Pew: U.S. Mormon Population Holds Steady as Other Faiths Decline

People pray during The Church of Jesus Christ of Latter-day Saints' twice-annual church co
Rick Bowmer/AP Photo

U.S. Catholics and Protestant Christians have declined significantly over the last ten years, the Pew Research Center revealed, while Mormonism has held remarkably strong over the same period.

The percentage of Americans who identify as Mormons has held rock steady over the past decade at two percent of the U.S. adult population, Pew found, while Christianity in general has plunged by 12 percentage points to its lowest level in U.S. history.

In its most recent, comprehensive study, Pew found that Christianity in the United States is declining at an unprecedented rate, and the percentage of Christians in the country has hit an all-time low.

From 2009 to 2019, the percentage of U.S. adults that identify as Christians dropped by a striking 12 percent, Pew found, from 77 percent to just 65 percent, and now Christianity stands at the lowest point in the nation’s 243-year history.

Protestantism and Catholicism have both suffered significant losses, with the number of Protestants dropping from 51 percent in 2009 to just 43 percent today, while the number of Catholics has fallen from nearly a quarter of the population (23 percent) to just one-in-five (20 percent) since 2009.

During the same period, however, Mormons have been resilient, holding fast at two percent of the population.

Likewise, the portion of U.S. adults who identify with non-Christian faiths has increased slightly, from five percent in 2009 to seven percent in 2019. Jews, for example, have held strong at a steady two percent of the population, while Muslims, Buddhists, and Hindus have also managed to maintain a constant one percent of the population in the same period.

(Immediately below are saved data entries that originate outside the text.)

Surrogate-model predictions (not calculations):

When KMoSbO6 in Ima2 is calculated with ML-r²SCAN+U, the mean linear thermal expansion at 300 K is 9.1 ppm/K.
We ran ML-r²SCAN, quasi-harmonic to first order on Mn11IrZn12 in Pbca and found that its mean linear thermal expansion at 300 K by r2SCAN is 16.5 10⁻⁶/K.
When Ru2AlGe in Fm-3m, cubic is calculated with ML-r²SCAN, quasi-harmonic to first order, the mean linear thermal expansion at 300 K by r2SCAN is 8.5 10⁻⁶/K.
When Ti3MnAl12Co4Ni12 in I4/mmm, tetragonal is calculated with ML-r²SCAN, quasi-harmonic to first order, the mean linear thermal expansion at 300 K by r2SCAN is 10.4 10⁻⁶/K.
When Al8B4Sb9As3 in P-6 is calculated with ML-r²SCAN+rVV10, the mean linear thermal expansion at 300 K is 4.7 ppm/K.
When Pr5Si3 in P63/mcm, hexagonal is calculated with ML-DFT-r2SCAN, the mean linear thermal expansion at 300 K is 10.3 ppm/K.
When GeSiAs2 in Cm, monoclinic is calculated with ML-DFT-r2SCAN, the mean linear thermal expansion at 300 K is 8.6 ppm/K.
We ran ML-r²SCAN, quasi-harmonic to first order on Te9Pt10Au5Se6 in C2/m, monoclinic and found that its mean linear thermal expansion at 300 K by r2SCAN is 8.1 10⁻⁶/K.
We ran ML-r²SCAN+rVV10, quasi-harmonic to first order on K2HfSi3O9 in C2/m, monoclinic and found that its mean linear thermal expansion at 300 K by r2SCAN is 6.8 10⁻⁶/K.
We ran ML-r²SCAN, quasi-harmonic to first order on LuAl2Cu5SiNi2 in P4/mmm and found that its mean linear thermal expansion at 300 K by r2SCAN is 13.6 10⁻⁶/K.
We ran ML-r²SCAN, quasi-harmonic to first order on Mg3MoO6 in R-3, rhombohedral and found that its mean linear thermal expansion at 300 K by r2SCAN is 11.2 10⁻⁶/K.
We ran ML-r²SCAN+rVV10, quasi-harmonic to first order on Ba8La8GeN8 in C2/m, monoclinic and found that its mean linear thermal expansion at 300 K by r2SCAN is 12.4 10⁻⁶/K.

# Machine-learning estimates for materials that may not exist

1. cubic Na₂Se (110)/monoclinic As₂Te₃ (100) interface: ML-r²SCAN+rVV10 interface dipole -0.3 eV
2. hexagonal SrCuAs (0001)/tetragonal SnO₂ (101) interface: ML-r²SCAN+rVV10 interface dipole -3.6 eV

A fitted model's guesses for materials that may not exist.

[ML-r²SCAN] Lu3Al3Co2Ge7 (Cm): reflectivity at the dip = 49.8 %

The number of religious “nones” — those who self-identify as atheist, agnostic, or “nothing in particular” — has shot up by a remarkable 17 percent during the same period, and this group now makes up more than a quarter of the population (26 percent).

Meanwhile, the number of atheists in the country has doubled since 2009, from just two percent of the population to the current four percent, and agnostics now make up five percent of the adult population, up from just three percent in 2009.

The number of those who describe their religion as “nothing in particular” has jumped from 12 percent to 17 percent in this ten-year period.